In an idealized case, where the planet is a sphere of uniform density and we’re in a vacuum with no air friction (we’ll get back to those later), the two halves of your trip are exactly balanced. The time it takes to reach the center of the Earth and the energy and speed you gain during that first half of your journey are exactly matched to the time and energy you’d need to then go from the center to the surface on the other side. In fact, when you get to the opposing surface, your speed will reach zero just before you fall back down again, doomed to repeat your journey over and over in a process called harmonic motion. That is, unless someone at the surface takes pity on you and catches you when you appear.
If we know how dense the planet is, we know how much we will speed up under the pull of gravity during our fall, and so we can calculate how long it would take to make this trip. The gravitational acceleration here on Earth is 9.8 m/s2 (meters per second squared). That means, for every second of your fall, you increase your speed by 9.8 meters (or 32 feet) per second. So by the time you reach the center, you’re moving at about 18,000 miles per hour and you’ve been traveling for 21 minutes. You can then use that speed to carry you up to the opposite surface after another 21 minutes for a total trip time of 42 minutes. That’s it! Far better than a long-distance flight here at the surface.
The density of the Earth
But there are a few problems with our calculation. First, we assumed the Earth was of constant density and that the gravitational acceleration at the surface (that 9.8 m/s2 number) would carry us through the entire trip. We know this can’t be accurate because we know that our planet isn’t a uniform sphere. Instead, there are layers of solid and molten rock that will affect the strength of gravity’s pull on us, assuming we can get through those layers, of course.
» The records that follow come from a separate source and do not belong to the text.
SiCl₃F(a) → SiCl₃(a) + F(a) on the Si-terminated (110) face of Mo₅Si₃ by rev-vdW-DF2 -> F-Si distance in the transition state (breaking bond) 1.71 Å, magnitude of the transition state's imaginary frequency (rigid slab) 75 cm-1, net Bader charge on the adsorbate in the transition state -0.35 e, zero-point correction to the forward barrier -0.03 eV
SiH₂F(ads) → SiH₂(ads) + F(ads) on NiSi(111) with mixed Ni/Si termination by rev-vdW-DF2 -> F-Si distance in the transition state (breaking bond) 2.46 Å, magnitude of the transition state's imaginary frequency (rigid slab) 138 cm-1, net Bader charge on the adsorbate in the transition state -0.42 e, zero-point correction to the forward barrier -0.05 eV
the reaction SiCl3F* → SiCl3* + F* on Si-terminated Mo3Si(110) by rev-vdW-DF2 (remark: DFT didn't follow the whole path) -> F-Si distance in the transition state (breaking bond) 1.64 Å, magnitude of the transition state's imaginary frequency (rigid slab) 84 cm-1, net Bader charge on the adsorbate in the transition state -0.31 e, zero-point correction to the forward barrier -0.03 eV
surface reaction SiHF₂* → SiHF* + F* on the Si-terminated IrSi(011) surface (axes b < a < c) by rev-vdW-DF2 (remark: the saddle has no imaginary mode on a rigid slab; the barrier may be far too high, as the path may not begin at the reactant's lowest pose) -> F-Si distance in the transition state (breaking bond) 1.91 Å, net Bader charge on the adsorbate in the transition state 0.08 e, zero-point correction to the forward barrier 0.01 eV
the reaction SiCl2F* → SiCl2* + F* on Si-terminated MnP-type RhSi(011) (axes b < a < c) by rev-vdW-DF2 -> F-Si distance in the transition state (breaking bond) 2.04 Å, magnitude of the transition state's imaginary frequency (rigid slab) 166 cm-1, net Bader charge on the adsorbate in the transition state -0.30 e, zero-point correction to the forward barrier -0.03 eV
SiFI₂(a) → SiI₂(a) + F(a) on the Si-terminated (10-12) face of TaSi₂ by rev-vdW-DF2 -> F-Si distance in the transition state (breaking bond) 2.16 Å, magnitude of the transition state's imaginary frequency (rigid slab) 146 cm-1, net Bader charge on the adsorbate in the transition state -0.84 e, zero-point correction to the forward barrier -0.03 eV
bond scission in adsorbed SiH₃F yielding SiH₃* + F* on the Si/Ti-terminated (131) plane of the C54 polymorph of TiSi₂ (Miller indices for a < b < c) by rev-vdW-DF2 -> F-Si distance in the transition state (breaking bond) 2.21 Å, magnitude of the transition state's imaginary frequency (rigid slab) 162 cm-1, net Bader charge on the adsorbate in the transition state -0.86 e, zero-point correction to the forward barrier -0.04 eV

First-principles data

* cubic Al5O12Sc3 [Ia-3d]: hybrid DFT (HSE06) computed band gap Eg 5.88 eV
* Mg4Se3S [R3m]: hybrid DFT (HSE06) computed band gap Eg 3.63 eV
* Ba2ZnP2 [Ibam]: hybrid DFT (HSE06) computed band gap Eg 1.21 eV
* Sr2Ta2O7 [Cmcm]: r2SCANh computed band gap Eg 4.33 eV [experiment: band gap 4.6 eV]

DFT results

crystal; space group; case; theory; remark; work function φ [eV]
Mo₂AsS₂(0 1 0) surface; P2₁/m; 9.5 Å thick; PBEsol; -; 4.63
Zr2AlC; R-3m; (11-20) surface, 8.2 Å film; HSE06; -; 2.96
RuRh5Al6; Immm; (001) surface, 6.3 Å film; HSE06; doubtful; 4.66
SmCoSb₂(1 0 0) surface; P4/nmm; 4.3 Å thick; PBEsol; -; 4.11
LaPtGe₃(1 0 0) surface; I4mm; 9.0 Å thick; WC; -; 3.90
TiNbSi; P-62m; (10-10) surface, 11.7 Å film; HISS+SOC; -; 4.01
Ni₃Fe(1 0 0) surface; P4/nmm; 3.7 Å thick; r2SCAN+rVV10; -; 4.19
RhPt₃In; -; (001) thin film, t_film ≈ 8 Å, surface ∥ parent {110}_tet; HSE06; doubtful: this k-mesh is coarse for a metal; 5.04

a single Mo adatom on one layer of pseudomorphic Pd on Mo(110) was studied in transition-state theory on r2SCAN+rVV10 (remark: not checked against measurements; functionals disagree on its spin; the added element's arrangement is assumed; the prefactor is assumed, and may be tenfold off), where its exchange rate per path with a surface atom at 25 °C equals 0.45 s⁻¹, its exchange rate per path with a surface atom at 100 °C equals 160 s⁻¹, its exchange rate per path with a surface atom at 250 °C equals 140000 s⁻¹ and its exchange rate per path with a surface atom at 400 °C equals 5.7e+06 s⁻¹.
a lone Mo ad-atom on Al(111) was studied in transition-state theory on RPBE with r2SCAN+rVV10's prefactor (remark: the same calculation in r2SCAN+rVV10 missed its lab check on barriers; a lower route may have been missed; a lower site may have been missed; functionals disagree on its spin; the prefactor is assumed, and may be tenfold off; only a scale, as the barrier is under 3 kT), where its exchange rate per path with a surface atom at 400 °C equals 3.3e+11 s⁻¹.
DFT results

- bare Cu(100) surface, ordered monolayer of the alkyne C20H38 (R-C≡CH → RCC* + ½ H2, R = octadecyl), areal density 4.51 nm⁻², 2-molecule supercell: optB88-vdW on rev-vdW-DF2 geometries (remark: not checked against measurements) reaction energy per molecule relative to the uncoated surface and gas-phase molecules (negative = favorable) -3.02 eV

Simulation summary

crystal	system	method	remark	electronic reaction energy [eV]	reaction free energy with each gas at 1 bar (200 °C) [eV]	reaction free energy with each gas at 1 bar (300 °C) [eV]	reaction free energy with each gas at 1 bar (400 °C) [eV]
the reaction MoO2F2(g) + 3/2 Si2H6(g) → Mo(s) + SiF2(g) + 2 SiO(g) + 9/2 H2(g)	-	optB88-vdW//rev-vdW-DF2	this method missed its lab check, putting depositions too far uphill	1.85	-1.34	-1.95	-2.56
reaction Ru(CH2CHCHCH2)(PhEt)(g) + 13/2 HCHO(g) → Ru(s) + 6 C2H2(g) + 13/2 CO(g) + 17/2 H2(g)	PhEt: ethylbenzene	r2SCAN+rVV10//rev-vdW-DF2	this method missed its lab check, putting depositions too far uphill	17.84	6.60	4.69	2.76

In work published in the American Journal of Physics, Alexander Klotz found that the trip to the other side of the Earth should take about 38 minutes.
While scientists are still trying to figure out what the innermost parts of the Earth’s core are made of, we can make our best estimate for how the density changes as a function of distance from the center. In work published in the American Journal of Physics, Alexander Klotz, a graduate student at the time, used actual seismic data (that uses reflected waves) to create a rough map of the density changes in the Earth. He calculated how the gravitational pull of the Earth changes layer by layer as you move toward the center. He found that the trip to the other side should really take closer to 38 minutes.
Wind resistance
Remember when we assumed our tunnel through the center of the Earth was in a vacuum? Well, that’s another issue with our calculation—the presence of drag or wind resistance. In a vacuum, there’s nothing but gravity to slow us down or speed us up. But in reality, the friction between us and the air molecules in the tunnel would slow us down. This deceleration would throw off that perfect match between the two halves of our trip.
If we were ever to make the gravity tunnel a feasible method of transportation, we would have to design shuttle materials that reduce the effects of drag.
Drag can be modeled in different ways (and come on, we’re talking about a theoretical tunnel through the center of the Earth here) but physicists have made some reasonable assumptions to find that it would slow your trip down to anywhere from 28 hours to 1.8 years. If we were ever to make the gravity tunnel a feasible method of transportation, we would have to design shuttle materials that reduce the effects of drag.
We’ve thrown in a few other assumptions to our calculation—we’ve ignored Earth’s rotation and assumed we never touch the tunnel walls. And, of course, we know that tunneling into the Earth is prohibitively expensive. But it’s still fun to think about the possibilities a gravity train would provide—like easier trade and communication—and they’ve been seriously proposed throughout history.
Shortcuts to the other side of the planet would also help take down the idea that our antipodes in geography must also be our cultural opposites.